Slides. Our first image slide was the Yosemite shot we featured in the G3010 review. Again, we couldn't match the settings, but we did specify 48-bit scanning at 3200 dpi.
We also enabled a few Adjustments. Unsharp Masking (a checkbox with three selectable levels) is essential for slide scanning. But we also tried Color Restoration (another checkbox) because this is a very old slide.
Other options not particularly appropriate to this slide were Grain Reduction, Backlight Correction, Dust Removal and Digital ICE Technology.
Epson Scan reported that it would take four minutes to perform the scan. And that for film scanning, it can not adjust skew (an option buried in the Preferences).
On this test, the V600 most resembled the V700 rather than the G3010. Color balance was excellent, detail clear and the image pleasantly rendered.
We did convert to 8-bit channels, resize to match the other samples and did an unsharp mask at the new size.
The Maserati. Beating the G3010 isn't much of a test, but the MP980 (which also uses an LED light source) made a very nice scan of a Maserati shot on Kodachrome (4128x2570 full res version). It's a high contrast image whose color is difficult to get right. The red of the car paint and the green of the grass make for a difficult combination.
Again the V600 did very well. Color balance was very good, detail nicely captured. It's a bit bluer than the MP980 capture with less contrast but still credible.
A Rose. Our 120 film shot of a rose needed a little flattening. So when we slipped the front corners under the small fingers of the holder, we also laid the plastic flattener on the rear edge of the film. When we closed the holder, it helped flatten the film (as you can see in our illustration).
For this scan, we thought we'd pull out all the stops, scanning at the full 6400 dpi resolution.
It's a black and white image, so we restricted the scan to 16-bit grayscale. Just as using 16-bit channels in color gives you some room to play with tone and color, using a 16-bit channel on a black and white gives you some room to play with tone.
Scanning at 16-bits and full resolution took a long time, however. Epson Scan estimated 30 minutes for what turned out to be a 226-MB file. This is one of those tasks that would have been faster on a fast USB port, no doubt. But even then, you can see from this one example why you should retire early.

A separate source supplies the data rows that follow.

Simulation summary

Calculations on Si₂O(SO₄)₃ in Ia-3 with r²SCAN yield a cell volume per atom of 16.3 Å³/atom.

Calculations on Ba₂SrMoO₆ in I4/m with r²SCAN yield a cell volume per atom of 15.7 Å³/atom.

With r²SCAN, we obtain for Gd₃IrAuIn in P3m1 a cell volume per atom of 23.5 Å³/atom.

Calculations on FeCoSi in Pnma with r²SCAN yield a cell volume per atom of 11.1 Å³/atom.

With r²SCAN+U, we obtain for CaMoO3 in P21/c a cell volume per atom of 12.0 Å³/atom. In experiments on CaMoO3 (Pnma), the volume is 11.84 Å³/atom (diffraction).

Calculations on CaTa₂O₆ in P2/c with r²SCAN yield a cell volume per atom of 13.0 Å³/atom. When CaTa2O6 (Pnma) is measured, the volume is 12.41 Å³/atom (diffraction).

With HSE, we obtain for LiMg2AlTe4 in Pc a cell volume per atom of 31.8 Å³/atom.

With r²SCAN, we obtain for Mn2NiIr in Pmmm a cell volume per atom of 12.8 Å³/atom.

With r²SCAN, we obtain for Na₂TiTeO₆ in R-3 a cell volume per atom of 12.4 Å³/atom.

Calculations on Cs₂Be₃TeSe₃ in Cc with HSEsol yield a cell volume per atom of 25.4 Å³/atom.

With r²SCAN+rVV10, we obtain for ZrBr in P-6m2 a cell volume per atom of 24.6 Å³/atom. In the lab, ZrBr (R-3m) shows a volume of 24.86 Å³/atom (diffraction).

With r²SCAN, we obtain for LiZn₂InSe₄ in P-42m a cell volume per atom of 24.2 Å³/atom.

Simulation summary

With r2SCAN+SOC, we obtain for Mg2NiH4 (space group C2/c) a undoped Seebeck coefficient (best conducting, 900 K) of -645 μV/K, a undoped Seebeck coefficient (second, 900 K) of -258 μV/K and a undoped Seebeck coefficient (third, 900 K) of -291 μV/K.
Calculations on BaMn2O3 (space group No. 71) with hybrid DFT (HSE06) yield an electronic permittivity of 4.27, a refractive index of 2.07, a birefringence of 0.017, a reflectance below the gap of 0.121 and an electronic polarisability of 10.6 Å³ per formula unit.
Calculations on B2 CdEr with DFT (r2SCAN) (remark: without LO-TO splitting) yield a top optical phonon of 113 cm⁻¹.
With DFT (r2SCAN), we obtain for rubidium iodate (space group No. 160) (remark: signs depend on the cell's orientation) a piezoelectric strain coefficient (d15) of -37.1 pC/N, a piezoelectric strain coefficient (d22) of 5.8 pC/N, a piezoelectric strain coefficient (d31) of -1.1 pC/N and a piezoelectric strain coefficient (d33) of -24.3 pC/N.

The image itself was a pleasure to work with. We made a large midtone shift to darken the petals, did a little dust removal (hadn't cleaned the negative very well, apparently) and indulged in some creative sharpening that delivered a gorgeous 112-MB image.
Color Negatives. Despite the wider latitude of color negative film, the conversion to positive makes this a more difficult scanning task. The orange mask necessary for making prints complicates things but each color negative emulsion requires a different curve to optimize the conversion. High-end software usually prompts the user for the particular emulsion to apply just such a curve.
Epson Scan doesn't. And while the scans show the same resolution as slide scans, the color balance can be quite a bit off. Color negative scanning was the one disappointment we had using the V600 but we can't blame the V600 entirely. This is one of those areas where the software's limitations also plays a role.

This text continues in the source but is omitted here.